Investment convictions

Core scenario

  • We remain confident in a soft landing of the US economy despite recent volatility, election jitters, seasonal challenges, and higher market volatility compared to H1 2024.
  • While the deflationary environment continues in China, both the ECB and the Fed are easing policy. This marks the starting point of a normalisation in the yield curve, after more than two years of inversion.
  • US growth forecasts for 2025 are increasingly influenced by political and monetary factors. European growth continues to disappoint and is paramount to a pick-up in business and consumer activity.
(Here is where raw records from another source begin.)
Relaxed structures from a DFT study of the reaction AlMe3 → AlMe2* + Me* (dissociative adsorption) on bare W(110)

They can include metastable forms and reference structures, such as a clean host or a free molecule. Learned potentials proposed many of the starting structures, and made any amorphous part.

A slab (W64), relaxed in r2SCAN+rVV10 with the first 32 atoms held:
64
Lattice="10.9511 0 0 -3.6504 10.3248 0 0 0 25" pbc="T T F"
W 0.913 1.291 6
W 3.65 1.291 6
W 6.388 1.291 6
W 9.126 1.291 6
W 0 3.872 6
W 2.738 3.872 6
W 5.475 3.872 6
W 8.213 3.872 6
W -0.913 6.453 6
W 1.825 6.453 6
W 4.563 6.453 6
W 7.301 6.453 6
W -1.825 9.034 6
W 0.913 9.034 6
W 3.65 9.034 6
W 6.388 9.034 6
W 0 0 8.235
W 2.738 0 8.235
W 5.476 0 8.235
W 8.213 0 8.235
W -0.913 2.581 8.235
W 1.825 2.581 8.235
W 4.563 2.581 8.235
W 7.301 2.581 8.235
W -1.825 5.162 8.235
W 0.913 5.162 8.235
W 3.65 5.162 8.235
W 6.388 5.162 8.235
W -2.738 7.744 8.235
W 0 7.744 8.235
W 2.738 7.744 8.235
W 5.475 7.744 8.235
W 0.913 1.291 10.479
W 3.65 1.29 10.479
W 6.388 1.291 10.479
W 9.126 1.29 10.479
W 0 3.872 10.479
W 2.738 3.872 10.479
W 5.475 3.872 10.478
W 8.213 3.872 10.479
W -0.912 6.453 10.479
W 1.825 6.453 10.479
W 4.563 6.453 10.479
W 7.301 6.453 10.479
W -1.825 9.034 10.479
W 0.913 9.034 10.479
W 3.65 9.034 10.479
W 6.388 9.034 10.479
W 0 0 12.641
W 2.738 0 12.642
W 5.476 0 12.642
W 8.213 0.001 12.641
W -0.912 2.581 12.641
W 1.825 2.581 12.641
W 4.563 2.581 12.641
W 7.3 2.582 12.641
W -1.825 5.162 12.641
W 0.912 5.163 12.641
W 3.65 5.163 12.641
W 6.388 5.162 12.641
W -2.738 7.743 12.641
W 0 7.744 12.641
W 2.738 7.744 12.641
W 5.476 7.743 12.641

A slab (AlC3H9W64), relaxed in r2SCAN+rVV10 with the first 32 atoms held:
77
Lattice="10.9511 0 0 -3.6504 10.3248 0 0 0 25" pbc="T T F"
W 0.913 1.291 6
W 3.65 1.291 6
W 6.388 1.291 6
W 9.126 1.291 6
W 0 3.872 6
W 2.738 3.872 6
W 5.475 3.872 6
W 8.213 3.872 6
W -0.913 6.453 6
W 1.825 6.453 6
W 4.563 6.453 6
W 7.301 6.453 6
W -1.825 9.034 6
W 0.913 9.034 6
W 3.65 9.034 6
W 6.388 9.034 6
W 0 0 8.235
W 2.738 0 8.235
W 5.476 0 8.235
W 8.213 0 8.235
W -0.913 2.581 8.235
W 1.825 2.581 8.235
W 4.563 2.581 8.235
W 7.301 2.581 8.235
W -1.825 5.162 8.235
W 0.913 5.162 8.235
W 3.65 5.162 8.235
W 6.388 5.162 8.235
W -2.738 7.744 8.235
W 0 7.744 8.235
W 2.738 7.744 8.235
W 5.475 7.744 8.235
W 0.905 1.28 10.453
W 3.648 1.287 10.483
W 6.369 1.298 10.487
W 9.117 1.29 10.474
W -0.001 3.877 10.481
W 2.756 3.861 10.481
W 5.483 3.871 10.491
W 8.213 3.872 10.485
W -0.897 6.45 10.479
W 7.312 6.45 10.484
W 1.825 6.452 10.478
W 4.57 6.466 10.45
W -1.823 9.029 10.481
W 0.914 9.032 10.482
W 3.648 9.039 10.47
W 6.388 9.033 10.471
W 0.006 0.004 12.628
W 8.218 0.022 12.639
W 1.789 2.527 12.609
W -0.874 2.552 12.641
W 3.688 5.221 12.602
W -0.007 7.715 12.644
W 2.735 7.746 12.64
W 5.474 7.74 12.621
W 8.204 7.751 12.642
W -0.904 10.297 12.639
W 1.83 10.313 12.622
W 7.341 2.598 12.659
W -1.805 5.142 12.683
W 0.913 5.131 12.684
W 6.38 5.19 12.661
W 4.535 2.577 12.84
C 7.61 4.301 14.356
H 5.374 1.872 14.75
H 7.566 3.252 14.757
Al 2.94 3.778 14.755
H 8.566 4.7 14.786
H 6.807 4.857 14.896
C 4.579 2.509 15.206
H 4.009 1.813 15.826
H 5.123 3.213 15.843
C 2.277 4.223 16.543
H 1.48 4.967 16.494
H 1.877 3.33 17.032
H 3.075 4.622 17.176

A slab (AlC3H9W64), relaxed in r2SCAN+rVV10 with the first 32 atoms held:
77
Lattice="10.9511 0 0 -3.6504 10.3248 0 0 0 25" pbc="T T F"
W 0.913 1.291 6
W 3.65 1.291 6
W 6.388 1.291 6
W 9.126 1.291 6
W 0 3.872 6
W 2.738 3.872 6
W 5.475 3.872 6
W 8.213 3.872 6
W -0.913 6.453 6
W 1.825 6.453 6
W 4.563 6.453 6
W 7.301 6.453 6
W -1.825 9.034 6
W 0.913 9.034 6
W 3.65 9.034 6
W 6.388 9.034 6
W 0 0 8.235
W 2.738 0 8.235
W 5.476 0 8.235
W 8.213 0 8.235
W -0.913 2.581 8.235
W 1.825 2.581 8.235
W 4.563 2.581 8.235
W 7.301 2.581 8.235
W -1.825 5.162 8.235
W 0.913 5.162 8.235
W 3.65 5.162 8.235
W 6.388 5.162 8.235
W -2.738 7.744 8.235
W 0 7.744 8.235
W 2.738 7.744 8.235
W 5.475 7.744 8.235
W 0.911 1.29 10.481
W 3.654 1.293 10.481
W 6.381 1.294 10.495
W 9.134 1.292 10.467
W 0.005 3.869 10.478
W 2.748 3.865 10.484
W 5.477 3.87 10.47
W 8.219 3.869 10.473
W -0.91 6.45 10.478
W 1.825 6.444 10.466
W 7.3 6.449 10.476
W 4.556 6.46 10.479
W -1.829 9.026 10.459
W 0.919 9.03 10.486
W 3.642 9.042 10.485
W 6.383 9.039 10.482
W 7.313 2.593 12.626
W 10.035 2.564 12.638
W -1.806 5.157 12.64
W 0.929 5.159 12.637
W 3.647 5.213 12.619
W 6.408 5.173 12.611
W -2.722 7.749 12.639
W 0.001 7.74 12.639
W 5.532 7.717 12.635
W -0.943 10.282 12.634
W 5.432 0.019 12.697
W 1.809 2.556 12.653
W 2.749 7.761 12.677
W 4.55 10.313 12.678
W 7.274 10.314 12.651
W 4.599 2.605 12.767
C 3.084 9.427 14.359
Al 3.559 1.233 14.798
H 4.912 3.91 14.83
H 3.041 8.38 14.767
H 4.057 9.827 14.76
H 2.301 9.975 14.928
C 4.551 2.971 15.264
H 5.365 2.597 15.893
H 3.714 3.279 15.904
H -0.939 9.73 16.396
C 3.165 0.389 16.522
H 4.072 0.276 17.124
H 2.468 1.011 17.092

A slab (AlC3H9W64), relaxed in r2SCAN+rVV10 with the first 32 atoms held:
77
Lattice="10.9511 0 0 -3.6504 10.3248 0 0 0 25" pbc="T T F"
W 0.913 1.291 6
W 3.65 1.291 6
W 6.388 1.291 6
W 9.126 1.291 6
W 0 3.872 6
W 2.738 3.872 6
W 5.475 3.872 6
W 8.213 3.872 6
W -0.913 6.453 6
W 1.825 6.453 6
W 4.563 6.453 6
W 7.301 6.453 6
W -1.825 9.034 6
W 0.913 9.034 6
W 3.65 9.034 6
W 6.388 9.034 6
W 0 0 8.235
W 2.738 0 8.235
W 5.476 0 8.235
W 8.213 0 8.235
W -0.913 2.581 8.235
W 1.825 2.581 8.235
W 4.563 2.581 8.235
W 7.301 2.581 8.235
W -1.825 5.162 8.235
W 0.913 5.162 8.235
W 3.65 5.162 8.235
W 6.388 5.162 8.235
W -2.738 7.744 8.235
W 0 7.744 8.235
W 2.738 7.744 8.235
W 5.475 7.744 8.235
W 0.908 1.292 10.476
W 3.647 1.288 10.475
W 6.378 1.299 10.486
W 9.125 1.291 10.468
W 0 3.872 10.472
W 2.745 3.858 10.479
W 5.467 3.873 10.486
W 8.2 3.88 10.487
W 4.579 6.45 10.477
W -0.909 6.45 10.479
W 1.826 6.451 10.47
W 7.302 6.458 10.47
W -1.825 9.035 10.48
W 0.916 9.03 10.476
W 3.651 9.033 10.47
W 6.386 9.038 10.474
W 10.946 0.007 12.638
W -0.911 2.58 12.639
W 1.818 2.581 12.636
W 7.322 2.563 12.611
W -1.802 5.164 12.629
W 0.918 5.162 12.64
W 3.649 5.168 12.624
W 0.005 7.743 12.642
W 2.742 7.734 12.638
W -2.733 7.753 12.619
W 5.475 7.752 12.628
W -0.917 10.319 12.623
W 1.833 10.293 12.619
W 4.567 10.322 12.638
W 4.552 2.567 12.778
W 6.399 5.171 12.78
H 4.716 1.327 14.691
Al 4.884 4.303 14.908
H 7.94 4.938 14.958
C 6.867 5.084 15.128
C 4.83 2.28 15.246
H 6.739 6.063 15.591
H 5.768 2.147 15.795
H 3.987 2.262 15.944
H 6.712 4.335 15.932
H 3.994 6.267 16.323
H 2.873 4.908 16.385
C 3.932 5.178 16.388
H 4.35 4.873 17.354

A slab (AlC3H9W64), relaxed in r2SCAN+rVV10 with the first 32 atoms held:
77
Lattice="10.9511 0 0 -3.6504 10.3248 0 0 0 25" pbc="T T F"
W 0.913 1.291 6
W 3.65 1.291 6
W 6.388 1.291 6
W 9.126 1.291 6
W 0 3.872 6
W 2.738 3.872 6
W 5.476 3.872 6
W 8.213 3.872 6
W -0.913 6.453 6
W 1.825 6.453 6
W 4.563 6.453 6
W 7.301 6.453 6
W -1.825 9.034 6
W 0.913 9.034 6
W 3.65 9.034 6
W 6.388 9.034 6
W 0 0 8.235
W 2.738 0 8.235
W 5.476 0 8.235
W 8.213 0 8.235
W -0.913 2.581 8.235
W 1.825 2.581 8.235
W 4.563 2.581 8.235
W 7.301 2.581 8.235
W -1.825 5.162 8.235
W 0.913 5.162 8.235
W 3.65 5.162 8.235
W 6.388 5.162 8.235
W -2.738 7.744 8.235
W 0 7.744 8.235
W 2.738 7.744 8.235
W 5.476 7.744 8.235
W 0.925 1.282 10.488
W 3.636 1.301 10.501
W 6.38 1.295 10.48
W 9.126 1.29 10.469
W 0.011 3.864 10.473
W 2.75 3.863 10.488
W 5.48 3.875 10.469
W 8.218 3.872 10.468
W -0.911 6.449 10.468
W 1.825 6.453 10.469
W 4.559 6.456 10.477
W 7.3 6.453 10.481
W -1.827 9.029 10.469
W 0.906 9.041 10.48
W 3.649 9.035 10.473
W 6.384 9.038 10.477
W 7.33 2.586 12.618
W 10.015 2.574 12.618
W -1.819 5.158 12.635
W 0.911 5.187 12.618
W 3.657 5.19 12.623
W 6.395 5.174 12.622
W 0.005 7.715 12.618
W 2.742 7.749 12.644
W 5.469 7.747 12.648
W 8.205 7.734 12.622
W 1.848 10.309 12.615
W 4.559 10.321 12.644
W 7.277 10.31 12.623
W 1.795 2.603 12.736
W 4.599 2.612 12.724
W -0.929 10.281 12.724
H 0.845 3.277 14.596
H 5.642 3.008 14.686
H -0.959 9.167 14.686
Al 3.176 1.626 14.826
C 4.899 2.495 15.343
C 1.575 2.759 15.276
C -0.719 10.037 15.343
H 5.489 1.729 15.853
H 0.924 2.118 15.877
H 1.964 3.586 15.878
H 0.201 9.734 15.851
H 4.618 3.287 16.044
H -1.558 10.038 16.047

A slab (AlC3H9W64), relaxed in r2SCAN+rVV10 with the first 32 atoms held:
77
Lattice="10.9511 0 0 -3.6504 10.3248 0 0 0 25" pbc="T T F"
W 0.913 1.291 6
W 3.65 1.291 6
W 6.388 1.291 6
W 9.126 1.291 6
W 0 3.872 6
W 2.738 3.872 6
W 5.475 3.872 6
W 8.213 3.872 6
W -0.913 6.453 6
W 1.825 6.453 6
W 4.563 6.453 6
W 7.301 6.453 6
W -1.825 9.034 6
W 0.913 9.034 6
W 3.65 9.034 6
W 6.388 9.034 6
W 0 0 8.235
W 2.738 0 8.235
W 5.476 0 8.235
W 8.213 0 8.235
W -0.913 2.581 8.235
W 1.825 2.581 8.235
W 4.563 2.581 8.235
W 7.301 2.581 8.235
W -1.825 5.162 8.235
W 0.913 5.162 8.235
W 3.65 5.162 8.235
W 6.388 5.162 8.235
W -2.738 7.744 8.235
W 0 7.744 8.235
W 2.738 7.744 8.235
W 5.475 7.744 8.235
W 0.907 1.288 10.466
W 3.657 1.288 10.491
W 6.389 1.286 10.481
W 9.131 1.293 10.474
W 0.005 3.868 10.48
W 2.744 3.866 10.484
W 5.47 3.874 10.488
W 8.218 3.879 10.459
W 1.832 6.448 10.476
W -0.913 6.458 10.475
W 4.563 6.461 10.467
W 7.298 6.456 10.48
W -1.832 9.036 10.474
W 0.914 9.035 10.469
W 3.637 9.041 10.485
W 6.382 9.037 10.48
W -0.006 0.014 12.638
W -0.891 2.585 12.642
W 7.319 2.63 12.636
W 0.864 5.188 12.632
W 6.391 5.17 12.643
W 9.113 5.155 12.637
W -0.019 7.733 12.611
W 2.733 7.705 12.627
W 5.459 7.741 12.64
W 8.196 7.744 12.644
W -0.939 10.314 12.614
W 8.215 0.016 12.659
W 1.838 2.596 12.675
W 4.61 2.58 12.677
W 3.637 5.154 12.677
W 1.803 10.295 12.769
C 3.328 3.47 14.361
Al 6.651 1.198 14.807
H 2.359 3.067 14.766
H 3.361 4.52 14.763
H 0.691 9.593 14.815
H 4.121 2.939 14.929
C 1.447 10.25 15.265
H 4.529 0.654 15.854
H 2.007 9.599 15.944
H 8.124 2.535 16.433
C 7.279 1.854 16.543
H 6.483 2.382 17.076
H 7.594 1.014 17.169

A slab (AlC3H9W64), relaxed in r2SCAN+rVV10 with the first 32 atoms held:
77
Lattice="10.9511 0 0 -3.6504 10.3248 0 0 0 25" pbc="T T F"
W 0.913 1.291 6
W 3.65 1.291 6
W 6.388 1.291 6
W 9.126 1.291 6
W 0 3.872 6
W 2.738 3.872 6
W 5.475 3.872 6
W 8.213 3.872 6
W -0.913 6.453 6
W 1.825 6.453 6
W 4.563 6.453 6
W 7.301 6.453 6
W -1.825 9.034 6
W 0.913 9.034 6
W 3.65 9.034 6
W 6.388 9.034 6
W 0 0 8.235
W 2.738 0 8.235
W 5.476 0 8.235
W 8.213 0 8.235
W -0.913 2.581 8.235
W 1.825 2.581 8.235
W 4.563 2.581 8.235
W 7.301 2.581 8.235
W -1.825 5.162 8.235
W 0.913 5.162 8.235
W 3.65 5.162 8.235
W 6.388 5.162 8.235
W -2.738 7.744 8.235
W 0 7.744 8.235
W 2.738 7.744 8.235
W 5.475 7.744 8.235
W 0.911 1.291 10.481
W 3.647 1.287 10.483
W 6.372 1.304 10.481
W 9.125 1.29 10.478
W 0.005 3.871 10.471
W 2.752 3.856 10.487
W 5.472 3.878 10.491
W 8.223 3.883 10.45
W 1.828 6.444 10.474
W -0.914 6.452 10.471
W 4.563 6.453 10.485
W 7.294 6.463 10.483
W -1.831 9.035 10.481
W 0.905 9.023 10.452
W 3.655 9.035 10.481
W 6.38 9.048 10.479
W 2.709 -0.001 12.639
W -0.908 2.58 12.64
W 1.815 2.581 12.623
W 7.345 2.637 12.6
W 0.932 5.174 12.639
W 9.123 5.16 12.621
W -2.728 7.737 12.641
W 0.002 7.75 12.627
W 2.697 7.769 12.642
W 1.785 10.272 12.608
W 7.277 10.309 12.644
W 3.653 5.205 12.659
W 6.418 5.164 12.66
W 5.449 7.756 12.682
W 4.533 10.314 12.685
W 4.571 2.554 12.84
C 5.169 6.026 14.356
Al 6.236 1.438 14.754
H 3.648 3.115 14.75
H 4.196 5.632 14.758
H 5.227 7.058 14.789
H 5.962 5.453 14.893
C 4.51 2.572 15.21
H 4.036 1.811 15.834
H 4.998 3.32 15.843
H 7.789 0.331 16.459
C 6.915 0.982 16.532
H 6.154 0.468 17.125
H 7.214 1.883 17.076

A slab (AlC3H9W64), relaxed in r2SCAN+rVV10 with the first 32 atoms held:
77
Lattice="10.9511 0 0 -3.6504 10.3248 0 0 0 25" pbc="T T F"
W 0.913 1.291 6
W 3.65 1.291 6
W 6.388 1.291 6
W 9.126 1.291 6
W 0 3.872 6
W 2.738 3.872 6
W 5.475 3.872 6
W 8.213 3.872 6
W -0.913 6.453 6
W 1.825 6.453 6
W 4.563 6.453 6
W 7.301 6.453 6
W -1.825 9.034 6
W 0.913 9.034 6
W 3.65 9.034 6
W 6.388 9.034 6
W 0 0 8.235
W 2.738 0 8.235
W 5.476 0 8.235
W 8.213 0 8.235
W -0.913 2.581 8.235
W 1.825 2.581 8.235
W 4.563 2.581 8.235
W 7.301 2.581 8.235
W -1.825 5.162 8.235
W 0.913 5.162 8.235
W 3.65 5.162 8.235
W 6.388 5.162 8.235
W -2.738 7.744 8.235
W 0 7.744 8.235
W 2.738 7.744 8.235
W 5.475 7.744 8.235
W 0.911 1.291 10.482
W 3.647 1.287 10.483
W 6.372 1.304 10.481
W 9.125 1.29 10.478
W 0.005 3.871 10.471
W 2.751 3.856 10.487
W 5.472 3.878 10.491
W 8.223 3.883 10.45
W 1.828 6.444 10.474
W -0.914 6.452 10.471
W 4.563 6.453 10.485
W 7.294 6.463 10.484
W -1.831 9.035 10.481
W 0.906 9.023 10.452
W 3.656 9.035 10.481
W 6.38 9.048 10.479
W 2.709 -0.001 12.639
W -0.908 2.579 12.641
W 1.814 2.582 12.623
W 7.344 2.637 12.601
W 0.932 5.175 12.639
W 9.123 5.16 12.621
W -2.728 7.737 12.642
W 0.002 7.75 12.627
W 2.697 7.77 12.642
W 1.785 10.273 12.608
W 7.277 10.308 12.644
W 3.653 5.205 12.66
W 6.417 5.164 12.661
W 5.45 7.756 12.682
W 4.533 10.314 12.684
W 4.57 2.554 12.841
C 5.168 6.026 14.357
Al 6.24 1.443 14.754
H 3.641 3.107 14.756
H 4.194 5.633 14.757
H 5.225 7.059 14.789
H 5.96 5.454 14.896
C 4.509 2.571 15.21
H 4.043 1.805 15.835
H 4.995 3.32 15.842
H 7.844 0.419 16.471
C 6.897 0.959 16.533
H 6.174 0.319 17.047
H 7.055 1.849 17.149

A slab (AlC3H9W64), relaxed in r2SCAN+rVV10 with the first 32 atoms held:
77
Lattice="10.9511 0 0 -3.6504 10.3248 0 0 0 25" pbc="T T F"
W 0.913 1.291 6
W 3.65 1.291 6
W 6.388 1.291 6
W 9.126 1.291 6
W 0 3.872 6
W 2.738 3.872 6
W 5.476 3.872 6
W 8.213 3.872 6
W -0.913 6.453 6
W 1.825 6.453 6
W 4.563 6.453 6
W 7.301 6.453 6
W -1.825 9.034 6
W 0.913 9.034 6
W 3.65 9.034 6
W 6.388 9.034 6
W 0 0 8.235
W 2.738 0 8.235
W 5.476 0 8.235
W 8.213 0 8.235
W -0.913 2.581 8.235
W 1.825 2.581 8.235
W 4.563 2.581 8.235
W 7.301 2.581 8.235
W -1.825 5.162 8.235
W 0.913 5.162 8.235
W 3.65 5.162 8.235
W 6.388 5.162 8.235
W -2.738 7.744 8.235
W 0 7.744 8.235
W 2.738 7.744 8.235
W 5.476 7.744 8.235
W 0.909 1.278 10.459
W 3.653 1.281 10.477
W 6.38 1.288 10.475
W 9.118 1.292 10.482
W -0.001 3.877 10.487
W 2.75 3.869 10.472
W 5.474 3.873 10.484
W 8.214 3.872 10.48
W 1.832 6.446 10.483
W 7.31 6.449 10.473
W -0.9 6.454 10.466
W 4.558 6.462 10.471
W -1.823 9.031 10.48
W 0.922 9.027 10.486
W 3.644 9.045 10.472
W 6.387 9.031 10.472
W 0.016 0.01 12.634
W 5.489 0.012 12.64
W 8.222 0.025 12.638
W 1.797 2.533 12.631
W 6.375 5.197 12.646
W -2.736 7.75 12.633
W -0.019 7.71 12.633
W 5.511 7.764 12.596
W -0.878 2.546 12.65
W 4.546 2.598 12.691
W 7.31 2.592 12.675
W 0.865 5.108 12.652
W 9.126 5.139 12.675
W 3.684 5.222 12.723
W 2.72 7.735 12.689
W -0.886 10.32 12.652
C 7.597 4.31 14.342
Al 2.901 3.62 14.725
C 3.104 6.4 14.65
H 2.965 7.548 14.673
H 7.519 3.27 14.763
H 8.551 4.703 14.78
H 6.784 4.879 14.856
H 2.24 6.091 15.248
H 3.999 6.333 15.276
C 2.814 3.673 16.675
H 1.835 4.013 17.023
H 2.979 2.674 17.085
H 3.571 4.339 17.097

China's growth remains subdued.

 

Risks

  • Looking ahead, we caution against policy decisions that lead to higher tariffs and a tighter labour market in the US, which could ultimately lead to rising inflation again or significantly higher taxes, which could weigh on growth.
  • Besides the US presidential campaign being one of the most dramatic and chaotic ones, the upcoming change in the White House may bring a reprioritisation of US economic policy, thereby impacting speed and extent of monetary easing.
  • Geopolitical risks to the outlook for global growth remain tilted to the downside with the war between Russia and Ukraine, the potential resumption of international trade tariffs, and developments in the Middle East.

 

Cross asset strategy

  1. The discussed mix of rising growth and political uncertainties supports short-term caution, leading us to an overall Neutral stance on equities.
  2. We prefer developed markets vs emerging markets, and besides the US, also invest in UK equities.
    • In the US, we are exposed to the broad market.
    • In the UK, valuations remain attractive with the potential for multiple expansion and the BoE poised to cut interest rates.
    • In the euro zone, conservative veteran Michel Barnier was appointed as France’s prime minister, and after months of political uncertainty triggered by a snap legislative election, the country seems poised to form a new government.
    • We are tactically neutral Japan as further yen strengthening and emerging political uncertainties could be a challenge.
    • We are neutral emerging markets, as the Chinese consumer has yet to gain confidence and deflationary pressure persists.
  3. In the equity sector allocation:
    • We are positive on the healthcare sector, with earnings improving and performance less dependent on broader economic conditions.
    • We are buyers of European Real Estate, which should benefit from lower interest rates.
    • We are neutral Small caps & Tech sector.
  4. In the fixed income allocation, government bonds are an attractive investment as they offer carry and a hedge in a multi-asset portfolio. Also, we see little room for credit spreads to tighten further:
    • We favour carry over spreads, with a focus on quality issuers: we maintain our long-duration bias via Germany and recently took profit on our exposure to UK sovereign debt.
    • We are neutral on US duration.
    • We have a relatively small exposure to emerging markets' sovereign bonds amid very narrow spreads.
    • We are neutral on investment grade and high-yield bonds, regardless of the issuers’ region.
  5. We keep an allocation to Alternative investments and to gold.

 

Our Positioning

We maintain a constructive outlook on equities but proceed cautiously in the short term. We also take into the upcoming yield curve steepening – whether via a bull or a bear steepening – which will have major consequences for investors too.
Within equities, we keep a neutral positioning, with a preference for the broad US market. On this side of the Atlantic, we prefer UK equities relative to the euro zone. In our sector allocation, we are overweight global Healthcare for its defensive quality, European Real Estate for its interest rate sensitivity and neutral US Technology and Small Caps.In our bond strategy, we take into account the correlation between equities and bonds which is reverting. We focus on safe bonds that fulfil their protective role within a diversified portfolio. We maintain a long duration via German bonds. Simultaneously, we remain neutral on corporate investment grade and more cautious on global high yield.